To do -
• A. Check these statements against the patch email and answer yes or no for each, quoting the words that decide it: (i) Whitespace warnings appear when the patchset is applied. (ii) The commit moves dpdk initialization to a point before the OVS database connection. (iii) Aaron Conole's original message was sent on a Monday.
• B. List every file whose changes are counted in the patch email, giving each path as it appears there.

[ovs-dev] [PATCH 2/5] netdev-dpdk: Convert initialization from cmdline to db

Traynor, Kevin kevin.traynor at intel.com
Mon Dec 21 17:49:15 UTC 2015


Hi Aaron,

> -----Original Message-----
> From: Aaron Conole [mailto:aconole at redhat.com]
> Sent: Friday, December 18, 2015 6:28 PM
> To: dev at openvswitch.org
> Cc: Flavio Leitner; Traynor, Kevin
> Subject: [PATCH 2/5] netdev-dpdk: Convert initialization from cmdline to db
> 
> Existing DPDK integration is provided by use of command line options which
> must be split out and passed to librte in a special manner. However, this
> forces any configuration to be passed by way of a special DPDK flag, and
> interferes with ovs+dpdk packaging solutions.
> 
> This commit delays dpdk initialization until after the OVS database
> connection
> is established, and then initializes librte. It pulls all of the config data
> from the OVS database, and assembles a new argv/argc pair to be passed along.

FYI - There is some whitespace warnings showing up when applying the patchset.

> 
> Signed-off-by: Aaron Conole <aconole at redhat.com>
> ---
>  INSTALL.DPDK.md         |  60 ++++++++++++-----
>  lib/netdev-dpdk.c       | 172 +++++++++++++++++++++++++++++++++-------------
> --
>  lib/netdev-dpdk.h       |  19 ++++--
>  vswitchd/bridge.c       |   3 +
>  vswitchd/ovs-vswitchd.c |  25 ++-----
>  5 files changed, 181 insertions(+), 98 deletions(-)

Entries provided -
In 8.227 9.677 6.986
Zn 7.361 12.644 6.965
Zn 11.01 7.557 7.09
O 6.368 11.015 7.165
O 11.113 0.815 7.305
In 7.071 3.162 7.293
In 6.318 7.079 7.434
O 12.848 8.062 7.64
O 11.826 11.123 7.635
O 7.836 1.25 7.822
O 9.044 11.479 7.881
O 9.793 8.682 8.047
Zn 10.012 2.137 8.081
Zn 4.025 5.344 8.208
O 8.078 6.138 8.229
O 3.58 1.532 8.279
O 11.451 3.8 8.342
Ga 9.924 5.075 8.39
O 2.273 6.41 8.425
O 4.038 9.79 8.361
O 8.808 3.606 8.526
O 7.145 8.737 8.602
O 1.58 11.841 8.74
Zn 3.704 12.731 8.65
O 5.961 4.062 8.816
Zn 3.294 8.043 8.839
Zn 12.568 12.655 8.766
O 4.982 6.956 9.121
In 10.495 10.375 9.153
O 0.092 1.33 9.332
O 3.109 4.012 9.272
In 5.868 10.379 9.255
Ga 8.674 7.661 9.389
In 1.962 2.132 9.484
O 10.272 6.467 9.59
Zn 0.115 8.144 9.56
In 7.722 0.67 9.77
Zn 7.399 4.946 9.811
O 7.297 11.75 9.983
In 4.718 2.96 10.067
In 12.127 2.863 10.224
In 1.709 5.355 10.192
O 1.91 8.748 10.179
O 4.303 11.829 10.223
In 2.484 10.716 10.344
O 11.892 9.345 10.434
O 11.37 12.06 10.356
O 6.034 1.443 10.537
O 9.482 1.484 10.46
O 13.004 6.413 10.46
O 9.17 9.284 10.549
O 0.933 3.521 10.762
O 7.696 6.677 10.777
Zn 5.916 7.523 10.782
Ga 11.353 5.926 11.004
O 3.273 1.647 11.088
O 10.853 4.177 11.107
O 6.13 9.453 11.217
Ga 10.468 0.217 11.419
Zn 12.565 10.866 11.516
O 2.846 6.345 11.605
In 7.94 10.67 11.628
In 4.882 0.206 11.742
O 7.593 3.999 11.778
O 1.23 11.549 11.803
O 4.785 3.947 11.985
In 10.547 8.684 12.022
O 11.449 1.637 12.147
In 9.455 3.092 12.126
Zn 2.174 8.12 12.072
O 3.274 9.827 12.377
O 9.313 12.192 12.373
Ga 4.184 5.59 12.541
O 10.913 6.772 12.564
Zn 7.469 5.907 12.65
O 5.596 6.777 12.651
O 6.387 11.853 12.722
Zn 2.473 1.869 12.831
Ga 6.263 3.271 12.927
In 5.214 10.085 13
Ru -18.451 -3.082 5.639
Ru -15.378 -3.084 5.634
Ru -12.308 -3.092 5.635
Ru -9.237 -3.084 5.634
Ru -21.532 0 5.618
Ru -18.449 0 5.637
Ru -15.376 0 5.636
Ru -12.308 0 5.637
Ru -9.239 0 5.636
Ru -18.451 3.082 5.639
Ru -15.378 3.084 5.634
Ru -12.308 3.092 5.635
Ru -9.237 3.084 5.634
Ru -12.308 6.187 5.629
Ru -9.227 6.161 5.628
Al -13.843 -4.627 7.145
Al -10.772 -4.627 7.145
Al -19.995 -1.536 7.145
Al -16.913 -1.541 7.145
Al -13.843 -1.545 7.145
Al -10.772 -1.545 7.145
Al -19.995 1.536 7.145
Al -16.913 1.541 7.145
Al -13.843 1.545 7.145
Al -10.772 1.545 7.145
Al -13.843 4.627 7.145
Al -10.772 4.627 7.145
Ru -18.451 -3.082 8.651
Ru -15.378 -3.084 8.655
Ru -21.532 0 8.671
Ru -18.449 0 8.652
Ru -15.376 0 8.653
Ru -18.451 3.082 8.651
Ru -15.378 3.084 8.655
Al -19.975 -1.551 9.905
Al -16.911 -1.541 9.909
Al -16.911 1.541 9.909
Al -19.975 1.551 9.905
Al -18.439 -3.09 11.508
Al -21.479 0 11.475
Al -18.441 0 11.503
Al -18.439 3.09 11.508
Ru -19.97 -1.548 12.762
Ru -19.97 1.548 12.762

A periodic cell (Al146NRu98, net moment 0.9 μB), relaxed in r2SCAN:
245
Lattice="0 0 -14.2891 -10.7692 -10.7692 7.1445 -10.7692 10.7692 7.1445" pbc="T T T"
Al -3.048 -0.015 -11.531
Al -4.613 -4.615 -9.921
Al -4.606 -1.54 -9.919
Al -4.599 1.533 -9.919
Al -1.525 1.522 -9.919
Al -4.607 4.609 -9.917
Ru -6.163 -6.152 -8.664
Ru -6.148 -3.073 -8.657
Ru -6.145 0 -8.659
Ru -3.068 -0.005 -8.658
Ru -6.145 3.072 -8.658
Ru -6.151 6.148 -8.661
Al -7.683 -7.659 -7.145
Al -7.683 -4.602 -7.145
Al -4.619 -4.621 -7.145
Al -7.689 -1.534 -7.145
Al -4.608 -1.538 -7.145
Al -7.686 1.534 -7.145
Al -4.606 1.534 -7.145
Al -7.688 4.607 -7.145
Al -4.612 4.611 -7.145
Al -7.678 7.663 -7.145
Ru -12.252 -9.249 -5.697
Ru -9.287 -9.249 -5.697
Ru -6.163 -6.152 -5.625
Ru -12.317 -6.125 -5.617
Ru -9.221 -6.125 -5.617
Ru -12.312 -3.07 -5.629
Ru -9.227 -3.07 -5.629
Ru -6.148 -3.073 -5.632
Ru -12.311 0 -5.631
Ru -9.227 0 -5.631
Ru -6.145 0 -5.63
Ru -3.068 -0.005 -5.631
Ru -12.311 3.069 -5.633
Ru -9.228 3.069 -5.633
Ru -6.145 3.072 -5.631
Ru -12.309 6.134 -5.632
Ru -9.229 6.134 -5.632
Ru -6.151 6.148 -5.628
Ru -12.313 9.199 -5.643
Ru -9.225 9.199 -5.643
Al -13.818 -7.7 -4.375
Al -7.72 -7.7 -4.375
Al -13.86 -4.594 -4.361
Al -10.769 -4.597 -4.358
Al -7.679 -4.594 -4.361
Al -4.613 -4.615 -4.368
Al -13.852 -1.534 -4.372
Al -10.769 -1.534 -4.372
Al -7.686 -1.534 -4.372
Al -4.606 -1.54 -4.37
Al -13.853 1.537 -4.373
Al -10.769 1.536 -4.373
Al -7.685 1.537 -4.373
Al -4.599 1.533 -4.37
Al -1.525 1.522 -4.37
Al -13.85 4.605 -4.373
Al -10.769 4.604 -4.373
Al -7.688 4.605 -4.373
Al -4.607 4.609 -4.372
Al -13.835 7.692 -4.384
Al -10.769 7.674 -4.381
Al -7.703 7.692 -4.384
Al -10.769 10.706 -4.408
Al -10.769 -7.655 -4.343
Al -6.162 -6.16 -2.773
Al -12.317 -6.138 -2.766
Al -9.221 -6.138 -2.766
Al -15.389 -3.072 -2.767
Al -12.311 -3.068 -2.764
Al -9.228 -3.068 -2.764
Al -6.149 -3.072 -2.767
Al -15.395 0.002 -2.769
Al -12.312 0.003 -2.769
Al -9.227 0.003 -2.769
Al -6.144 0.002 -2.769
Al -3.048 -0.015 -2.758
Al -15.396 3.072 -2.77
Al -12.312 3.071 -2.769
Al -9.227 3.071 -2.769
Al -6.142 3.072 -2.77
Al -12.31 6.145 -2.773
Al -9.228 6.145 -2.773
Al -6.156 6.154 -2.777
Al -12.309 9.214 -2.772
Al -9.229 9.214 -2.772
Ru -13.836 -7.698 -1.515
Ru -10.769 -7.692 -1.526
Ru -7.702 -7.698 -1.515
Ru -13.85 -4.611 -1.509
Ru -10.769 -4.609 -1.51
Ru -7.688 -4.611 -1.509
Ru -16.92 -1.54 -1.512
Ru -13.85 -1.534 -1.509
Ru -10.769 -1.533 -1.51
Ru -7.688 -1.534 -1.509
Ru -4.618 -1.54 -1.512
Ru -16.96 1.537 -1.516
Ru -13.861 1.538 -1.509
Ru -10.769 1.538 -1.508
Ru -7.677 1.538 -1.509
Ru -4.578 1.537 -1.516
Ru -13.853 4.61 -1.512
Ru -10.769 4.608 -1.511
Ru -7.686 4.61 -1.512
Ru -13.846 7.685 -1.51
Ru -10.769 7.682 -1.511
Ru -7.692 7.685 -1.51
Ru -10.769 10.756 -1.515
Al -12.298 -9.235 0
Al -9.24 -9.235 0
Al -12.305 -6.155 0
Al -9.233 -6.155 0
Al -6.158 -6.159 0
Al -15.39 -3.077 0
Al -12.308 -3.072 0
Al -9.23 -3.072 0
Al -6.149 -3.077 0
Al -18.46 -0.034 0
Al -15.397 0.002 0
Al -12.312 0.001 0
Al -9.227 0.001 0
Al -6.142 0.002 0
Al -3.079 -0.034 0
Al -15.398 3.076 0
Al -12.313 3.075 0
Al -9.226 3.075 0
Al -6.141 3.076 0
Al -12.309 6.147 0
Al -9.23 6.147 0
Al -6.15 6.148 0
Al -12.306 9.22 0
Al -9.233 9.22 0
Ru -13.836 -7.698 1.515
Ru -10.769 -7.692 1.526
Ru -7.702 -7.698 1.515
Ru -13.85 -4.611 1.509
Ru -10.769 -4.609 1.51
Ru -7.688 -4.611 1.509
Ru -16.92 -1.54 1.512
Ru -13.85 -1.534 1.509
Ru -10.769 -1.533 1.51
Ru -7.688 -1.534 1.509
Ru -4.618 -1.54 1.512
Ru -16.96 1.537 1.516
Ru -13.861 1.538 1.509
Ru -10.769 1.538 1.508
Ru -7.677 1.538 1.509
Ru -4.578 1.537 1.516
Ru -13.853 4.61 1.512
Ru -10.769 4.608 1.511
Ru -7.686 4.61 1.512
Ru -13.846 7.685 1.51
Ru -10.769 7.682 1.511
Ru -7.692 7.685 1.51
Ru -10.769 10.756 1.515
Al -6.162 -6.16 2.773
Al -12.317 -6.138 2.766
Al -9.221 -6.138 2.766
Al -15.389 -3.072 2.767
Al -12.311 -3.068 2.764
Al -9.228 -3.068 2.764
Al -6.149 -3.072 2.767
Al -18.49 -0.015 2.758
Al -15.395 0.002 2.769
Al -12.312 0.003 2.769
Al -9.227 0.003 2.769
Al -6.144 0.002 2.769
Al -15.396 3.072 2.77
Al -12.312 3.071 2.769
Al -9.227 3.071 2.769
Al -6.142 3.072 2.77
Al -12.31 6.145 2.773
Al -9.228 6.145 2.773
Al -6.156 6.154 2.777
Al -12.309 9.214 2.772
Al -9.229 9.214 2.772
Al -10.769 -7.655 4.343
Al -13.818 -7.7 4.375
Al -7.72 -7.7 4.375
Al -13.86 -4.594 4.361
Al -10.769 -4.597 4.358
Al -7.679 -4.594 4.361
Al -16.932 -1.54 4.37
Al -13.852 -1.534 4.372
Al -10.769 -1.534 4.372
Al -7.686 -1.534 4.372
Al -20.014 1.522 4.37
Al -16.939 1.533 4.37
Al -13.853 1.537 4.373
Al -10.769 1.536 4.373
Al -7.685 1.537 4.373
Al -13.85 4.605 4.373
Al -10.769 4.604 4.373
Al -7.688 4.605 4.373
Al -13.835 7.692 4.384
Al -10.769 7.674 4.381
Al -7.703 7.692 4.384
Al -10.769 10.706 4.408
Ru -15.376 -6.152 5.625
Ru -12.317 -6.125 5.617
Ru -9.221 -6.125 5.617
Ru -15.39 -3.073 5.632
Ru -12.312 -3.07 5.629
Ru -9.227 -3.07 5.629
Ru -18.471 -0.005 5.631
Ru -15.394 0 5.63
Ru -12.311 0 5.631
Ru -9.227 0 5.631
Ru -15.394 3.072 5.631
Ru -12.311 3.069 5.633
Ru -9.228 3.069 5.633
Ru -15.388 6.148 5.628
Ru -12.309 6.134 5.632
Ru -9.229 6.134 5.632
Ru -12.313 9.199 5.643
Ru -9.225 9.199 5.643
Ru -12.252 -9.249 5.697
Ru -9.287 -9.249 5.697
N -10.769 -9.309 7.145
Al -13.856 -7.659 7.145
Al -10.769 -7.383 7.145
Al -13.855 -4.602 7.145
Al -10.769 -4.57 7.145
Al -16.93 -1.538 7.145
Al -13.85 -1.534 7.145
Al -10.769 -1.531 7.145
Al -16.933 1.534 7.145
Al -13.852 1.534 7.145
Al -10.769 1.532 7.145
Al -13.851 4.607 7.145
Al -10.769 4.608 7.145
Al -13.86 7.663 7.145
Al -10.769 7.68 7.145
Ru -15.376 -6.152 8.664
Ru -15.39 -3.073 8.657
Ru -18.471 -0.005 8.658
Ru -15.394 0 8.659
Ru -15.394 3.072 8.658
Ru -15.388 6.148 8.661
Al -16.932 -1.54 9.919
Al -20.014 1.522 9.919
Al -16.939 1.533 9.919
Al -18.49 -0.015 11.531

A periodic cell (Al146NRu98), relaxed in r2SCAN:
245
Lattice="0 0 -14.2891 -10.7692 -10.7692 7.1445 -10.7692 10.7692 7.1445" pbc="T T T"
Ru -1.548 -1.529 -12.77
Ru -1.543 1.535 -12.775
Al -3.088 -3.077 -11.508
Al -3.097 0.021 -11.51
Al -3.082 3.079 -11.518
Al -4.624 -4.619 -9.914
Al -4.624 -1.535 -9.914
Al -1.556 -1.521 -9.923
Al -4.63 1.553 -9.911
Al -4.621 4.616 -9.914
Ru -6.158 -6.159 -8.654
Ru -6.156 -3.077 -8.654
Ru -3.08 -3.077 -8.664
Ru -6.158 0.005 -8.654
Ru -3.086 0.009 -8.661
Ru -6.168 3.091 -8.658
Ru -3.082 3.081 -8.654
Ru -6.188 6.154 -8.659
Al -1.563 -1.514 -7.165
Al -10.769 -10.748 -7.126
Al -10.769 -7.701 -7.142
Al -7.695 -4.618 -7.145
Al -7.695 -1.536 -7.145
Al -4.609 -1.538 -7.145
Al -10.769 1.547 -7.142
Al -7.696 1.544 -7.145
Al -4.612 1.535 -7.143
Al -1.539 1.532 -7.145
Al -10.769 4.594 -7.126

Solutions to the exercise -
• A.
(i) Yes: "There is some whitespace warnings showing up when applying the patchset."
(ii) No: "delays dpdk initialization until after the OVS database"
(iii) No: "Sent: Friday, December 18, 2015 6:28 PM"

• B.
- INSTALL.DPDK.md
- lib/netdev-dpdk.c
- lib/netdev-dpdk.h
- vswitchd/bridge.c
- vswitchd/ovs-vswitchd.c